TASK DETAILS: Return the listing below word for word.

DATASET EXCERPT:
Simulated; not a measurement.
{"formula": "Zr6Pd5Zn", "space_group": "P-1", "property": "electric field gradients and quadrupole couplings", "method": {"name": "r²SCAN", "program": "our DFT code", "known_error": "In our tests on 74 crystals, none a known magnet or with a U, 83 quadrupole couplings lay typically 10% from the measured ones, but small ones can be far off, and in four salts with nearly degenerate d orbitals Fe's Mössbauer splittings were mostly 1.6 to 3 times too large."}, "notes": ["The gradients are for atoms at rest. Vzz is the tensor's principal value of largest size. A coupling is the size of eQVzz/h, for the isotope's tabulated quadrupole moment Q (Stone, IAEA, INDC(NDS)-0833, 2021). A site's number counts its element's sites in the structure's order.", "The gradients are those of the magnetic state, whose order, uneven filling of the orbitals or slight distortion can give a site a gradient or an asymmetry that the structure's symmetry forbids. Where it makes a site's atoms differ, the largest is given. An NQR line leaves out the hyperfine field of that order, which would split it.", "The remaining notes are on the crystal's structure and ground state.", "r²SCAN can give a metal moments that are too large, or that the real one lacks, and can choose the wrong order."], "caution": "Some of these results are doubtful; see the notes after them.", "structure": {"cell": {"a": 4.813, "b": 6.898, "c": 7.886, "alpha": 115.45, "beta": 106.39, "gamma": 90.71}, "sites": [["Zr", "2i", 0.1919, 0.4352, 0.3588], ["Zr", "2i", 0.2065, 0.923, 0.3255], ["Zr", "2i", 0.4899, 0.7309, 0.9577], ["Pd", "1a", 0, 0, 0], ["Pd", "2i", 0.2715, 0.871, 0.6713], ["Pd", "2i", 0.2778, 0.3034, 0.6889], ["Zn", "1c", 0, 0.5, 0]], "relaxed_in": "r²SCAN", "starting_structure": "a calculated one from the Alexandria database"}, "values": {"sites": {"Zr1": {"Vzz_1e21_V_per_m2": 3.14, "asymmetry": 0.99, "isotope": "91Zr", "quadrupole_coupling_size_MHz": 13.4, "highest_NQR_line_MHz": 3.54}, "Zr2": {"Vzz_1e21_V_per_m2": -3.51, "asymmetry": 0.74, "isotope": "91Zr", "quadrupole_coupling_size_MHz": 14.9, "highest_NQR_line_MHz": 4.12}, "Zr3": {"Vzz_1e21_V_per_m2": 3.08, "asymmetry": 0.65, "isotope": "91Zr", "quadrupole_coupling_size_MHz": 13.1, "highest_NQR_line_MHz": 3.68}, "Pd1": {"Vzz_1e21_V_per_m2": 9.04, "asymmetry": 0.75, "isotope": "105Pd", "quadrupole_coupling_size_MHz": 144, "highest_NQR_line_MHz": 39.8}, "Pd2": {"Vzz_1e21_V_per_m2": -4.03, "asymmetry": 0.84, "isotope": "105Pd", "quadrupole_coupling_size_MHz": 64.4, "highest_NQR_line_MHz": 17.5}, "Pd3": {"Vzz_1e21_V_per_m2": -3.96, "asymmetry": 0.95, "isotope": "105Pd", "quadrupole_coupling_size_MHz": 63.2, "highest_NQR_line_MHz": 16.8}, "Zn": {"Vzz_1e21_V_per_m2": -2.87, "asymmetry": 0.59, "Vzz_axis": "at 60° to its shortest bond (to Zr)", "isotope": "67Zn", "quadrupole_coupling_size_MHz": 8.48, "highest_NQR_line_MHz": 2.4}}}, "ground_state": {"method": "r²SCAN", "program": "our DFT code", "energy_above_hull_meV_per_atom": 61, "magnetic_order": "antiferromagnetic"}, "notes_on_the_results": {"notes": ["The gradient at Pd1, Pd2 and Pd3 is what is left of large parts that cancel. In our repeats of gradients over 0.3 × 10²¹ V/m² that passed our other checks, our DFT code's and VASP's sizes differed by over a quarter at 3 of 36 sites of Pd and 12 of 55 of Pt.", "At Zr1, Zr2, Zr3, Pd1, Pd2 and Pd3, a coarser mesh of k-points may change the gradient by up to a quarter, or by 0.04 × 10²¹ V/m² where it is small.", "Where the asymmetry is near 1, Vzz's sign and axis say little."]}, "run_times": {"this_property": ["Our DFT code, r²SCAN single point with electric field gradients, 2 runs (24 atoms, spin-polarised): 5.8 min (245 k-points) and 26 min (432 k-points) on 16 vCPUs (Intel Xeon)."]}}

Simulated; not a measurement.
{"formula": "Y4MgAg2Zn", "space_group": "R-3m", "property": "surface energy and work function", "of": {"face": "(1 0 -1 1)", "termination": "half a plane of Mg, with Y at 0.58 Å beneath it as cut"}, "method": {"name": "r²SCAN on a slab", "program": "dft", "known_error": "In our r²SCAN tests, work functions were 0.2 eV too low on average and up to 0.7 (37 faces of 16 crystals), and five elements' mean surface energies within 21% of measurement; compounds' are untested."}, "notes": ["The surface stress is rough: in our test on one face of a metal, it went from 0.8 to 1.9 N/m with the mesh and the thickness.", "The cut leaves half of one plane on each side, and a face that ends in a whole plane can have very different values.", "The cut breaks 13.5 Y–Ag (3.07 to 3.29 Å), 9.0 Y–Mg (3.22 to 3.31 Å), 9.0 Y–Y (3.50 to 3.65 Å), 6.8 Mg–Ag (3.55 Å) and 4.5 Y–Zn (3.12 Å) bonds per nm², for the two new faces together.", "The slab is bare and stoichiometric. A learned potential (PET-OMat) chose its cut and starting positions, from which r²SCAN relaxed it. A reconstruction may have been missed, and no other thickness was tried."], "structure": {"cell": {"a": 5.173, "c": 25.323}, "sites": [["Y", "6c", 0, 0, 0.1307], ["Y", "6c", 0, 0, 0.3812], ["Mg", "3a", 0, 0, 0], ["Ag", "6c", 0, 0, 0.2574], ["Zn", "3b", 0, 0, 0.5]], "relaxed_in": "r²SCAN", "starting_structure": "a calculated one from the Alexandria database", "slab": {"atoms": 48, "thickness_A": 13.2, "surface_cell": {"a": 5.17, "b": 17.14, "gamma": 90.0}}}, "values": {"surface_energy_J_per_m2": 1.16, "work_function_eV": 3.1, "tensile_surface_stress_averaged_over_directions_N_per_m": 1.1, "outer_atoms_move_out_from_slab_middle_A": {"Mg": -0.01}}, "ground_state": {"method": "r²SCAN", "program": "dft", "energy_above_hull_meV_per_atom": 25, "magnetic_order": "none"}, "notes_on_the_results": {"notes": ["Another cut of this face gives 1.18 J/m², as the mean of its two sides."]}, "run_times": {"this_property": ["The learned potential PET-OMat, first guess at the structure, which DFT may not use (8 atoms): 9 s on 4 vCPUs (Intel Xeon).", "The learned potential PET-OMat, screening and relaxations of candidate slabs, 3 runs (at most 112 atoms): from 34 s (1 face) to 3.1 min (14 faces) on 16 vCPUs (AMD EPYC), summing to 4.5 min.", "r²SCAN relaxation in a fixed cell, 5 runs (cell with vacuum): from 10 s (16 atoms, 49 k-points, 4 steps) to 2.5 min (24 atoms, 49 k-points, 5 steps) on 16 vCPUs, summing to 7.0 min.", "r²SCAN single point, 9 runs: from 15 s (16 atoms, 121 k-points, cell with vacuum) to 2.0 min (16 atoms, 616 k-points) on 16 vCPUs, summing to 8.8 min.", "r²SCAN single point (8 atoms, 968 k-points): 2.1 min on 4 vCPUs (Intel Xeon).", "Together these used 5.6 vCPU-hours.", "These runs were for 5 cuts of its faces together."]}}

RESPONSE AREA:
Simulated; not a measurement.
{"formula": "Zr6Pd5Zn", "space_group": "P-1", "property": "electric field gradients and quadrupole couplings", "method": {"name": "r²SCAN", "program": "our DFT code", "known_error": "In our tests on 74 crystals, none a known magnet or with a U, 83 quadrupole couplings lay typically 10% from the measured ones, but small ones can be far off, and in four salts with nearly degenerate d orbitals Fe's Mössbauer splittings were mostly 1.6 to 3 times too large."}, "notes": ["The gradients are for atoms at rest. Vzz is the tensor's principal value of largest size. A coupling is the size of eQVzz/h, for the isotope's tabulated quadrupole moment Q (Stone, IAEA, INDC(NDS)-0833, 2021). A site's number counts its element's sites in the structure's order.", "The gradients are those of the magnetic state, whose order, uneven filling of the orbitals or slight distortion can give a site a gradient or an asymmetry that the structure's symmetry forbids. Where it makes a site's atoms differ, the largest is given. An NQR line leaves out the hyperfine field of that order, which would split it.", "The remaining notes are on the crystal's structure and ground state.", "r²SCAN can give a metal moments that are too large, or that the real one lacks, and can choose the wrong order."], "caution": "Some of these results are doubtful; see the notes after them.", "structure": {"cell": {"a": 4.813, "b": 6.898, "c": 7.886, "alpha": 115.45, "beta": 106.39, "gamma": 90.71}, "sites": [["Zr", "2i", 0.1919, 0.4352, 0.3588], ["Zr", "2i", 0.2065, 0.923, 0.3255], ["Zr", "2i", 0.4899, 0.7309, 0.9577], ["Pd", "1a", 0, 0, 0], ["Pd", "2i", 0.2715, 0.871, 0.6713], ["Pd", "2i", 0.2778, 0.3034, 0.6889], ["Zn", "1c", 0, 0.5, 0]], "relaxed_in": "r²SCAN", "starting_structure": "a calculated one from the Alexandria database"}, "values": {"sites": {"Zr1": {"Vzz_1e21_V_per_m2": 3.14, "asymmetry": 0.99, "isotope": "91Zr", "quadrupole_coupling_size_MHz": 13.4, "highest_NQR_line_MHz": 3.54}, "Zr2": {"Vzz_1e21_V_per_m2": -3.51, "asymmetry": 0.74, "isotope": "91Zr", "quadrupole_coupling_size_MHz": 14.9, "highest_NQR_line_MHz": 4.12}, "Zr3": {"Vzz_1e21_V_per_m2": 3.08, "asymmetry": 0.65, "isotope": "91Zr", "quadrupole_coupling_size_MHz": 13.1, "highest_NQR_line_MHz": 3.68}, "Pd1": {"Vzz_1e21_V_per_m2": 9.04, "asymmetry": 0.75, "isotope": "105Pd", "quadrupole_coupling_size_MHz": 144, "highest_NQR_line_MHz": 39.8}, "Pd2": {"Vzz_1e21_V_per_m2": -4.03, "asymmetry": 0.84, "isotope": "105Pd", "quadrupole_coupling_size_MHz": 64.4, "highest_NQR_line_MHz": 17.5}, "Pd3": {"Vzz_1e21_V_per_m2": -3.96, "asymmetry": 0.95, "isotope": "105Pd", "quadrupole_coupling_size_MHz": 63.2, "highest_NQR_line_MHz": 16.8}, "Zn": {"Vzz_1e21_V_per_m2": -2.87, "asymmetry": 0.59, "Vzz_axis": "at 60° to its shortest bond (to Zr)", "isotope": "67Zn", "quadrupole_coupling_size_MHz": 8.48, "highest_NQR_line_MHz": 2.4}}}, "ground_state": {"method": "r²SCAN", "program": "our DFT code", "energy_above_hull_meV_per_atom": 61, "magnetic_order": "antiferromagnetic"}, "notes_on_the_results": {"notes": ["The gradient at Pd1, Pd2 and Pd3 is what is left of large parts that cancel. In our repeats of gradients over 0.3 × 10²¹ V/m² that passed our other checks, our DFT code's and VASP's sizes differed by over a quarter at 3 of 36 sites of Pd and 12 of 55 of Pt.", "At Zr1, Zr2, Zr3, Pd1, Pd2 and Pd3, a coarser mesh of k-points may change the gradient by up to a quarter, or by 0.04 × 10²¹ V/m² where it is small.", "Where the asymmetry is near 1, Vzz's sign and axis say little."]}, "run_times": {"this_property": ["Our DFT code, r²SCAN single point with electric field gradients, 2 runs (24 atoms, spin-polarised): 5.8 min (245 k-points) and 26 min (432 k-points) on 16 vCPUs (Intel Xeon)."]}}

Simulated; not a measurement.
{"formula": "Y4MgAg2Zn", "space_group": "R-3m", "property": "surface energy and work function", "of": {"face": "(1 0 -1 1)", "termination": "half a plane of Mg, with Y at 0.58 Å beneath it as cut"}, "method": {"name": "r²SCAN on a slab", "program": "dft", "known_error": "In our r²SCAN tests, work functions were 0.2 eV too low on average and up to 0.7 (37 faces of 16 crystals), and five elements' mean surface energies within 21% of measurement; compounds' are untested."}, "notes": ["The surface stress is rough: in our test on one face of a metal, it went from 0.8 to 1.9 N/m with the mesh and the thickness.", "The cut leaves half of one plane on each side, and a face that ends in a whole plane can have very different values.", "The cut breaks 13.5 Y–Ag (3.07 to 3.29 Å), 9.0 Y–Mg (3.22 to 3.31 Å), 9.0 Y–Y (3.50 to 3.65 Å), 6.8 Mg–Ag (3.55 Å) and 4.5 Y–Zn (3.12 Å) bonds per nm², for the two new faces together.", "The slab is bare and stoichiometric. A learned potential (PET-OMat) chose its cut and starting positions, from which r²SCAN relaxed it. A reconstruction may have been missed, and no other thickness was tried."], "structure": {"cell": {"a": 5.173, "c": 25.323}, "sites": [["Y", "6c", 0, 0, 0.1307], ["Y", "6c", 0, 0, 0.3812], ["Mg", "3a", 0, 0, 0], ["Ag", "6c", 0, 0, 0.2574], ["Zn", "3b", 0, 0, 0.5]], "relaxed_in": "r²SCAN", "starting_structure": "a calculated one from the Alexandria database", "slab": {"atoms": 48, "thickness_A": 13.2, "surface_cell": {"a": 5.17, "b": 17.14, "gamma": 90.0}}}, "values": {"surface_energy_J_per_m2": 1.16, "work_function_eV": 3.1, "tensile_surface_stress_averaged_over_directions_N_per_m": 1.1, "outer_atoms_move_out_from_slab_middle_A": {"Mg": -0.01}}, "ground_state": {"method": "r²SCAN", "program": "dft", "energy_above_hull_meV_per_atom": 25, "magnetic_order": "none"}, "notes_on_the_results": {"notes": ["Another cut of this face gives 1.18 J/m², as the mean of its two sides."]}, "run_times": {"this_property": ["The learned potential PET-OMat, first guess at the structure, which DFT may not use (8 atoms): 9 s on 4 vCPUs (Intel Xeon).", "The learned potential PET-OMat, screening and relaxations of candidate slabs, 3 runs (at most 112 atoms): from 34 s (1 face) to 3.1 min (14 faces) on 16 vCPUs (AMD EPYC), summing to 4.5 min.", "r²SCAN relaxation in a fixed cell, 5 runs (cell with vacuum): from 10 s (16 atoms, 49 k-points, 4 steps) to 2.5 min (24 atoms, 49 k-points, 5 steps) on 16 vCPUs, summing to 7.0 min.", "r²SCAN single point, 9 runs: from 15 s (16 atoms, 121 k-points, cell with vacuum) to 2.0 min (16 atoms, 616 k-points) on 16 vCPUs, summing to 8.8 min.", "r²SCAN single point (8 atoms, 968 k-points): 2.1 min on 4 vCPUs (Intel Xeon).", "Together these used 5.6 vCPU-hours.", "These runs were for 5 cuts of its faces together."]}}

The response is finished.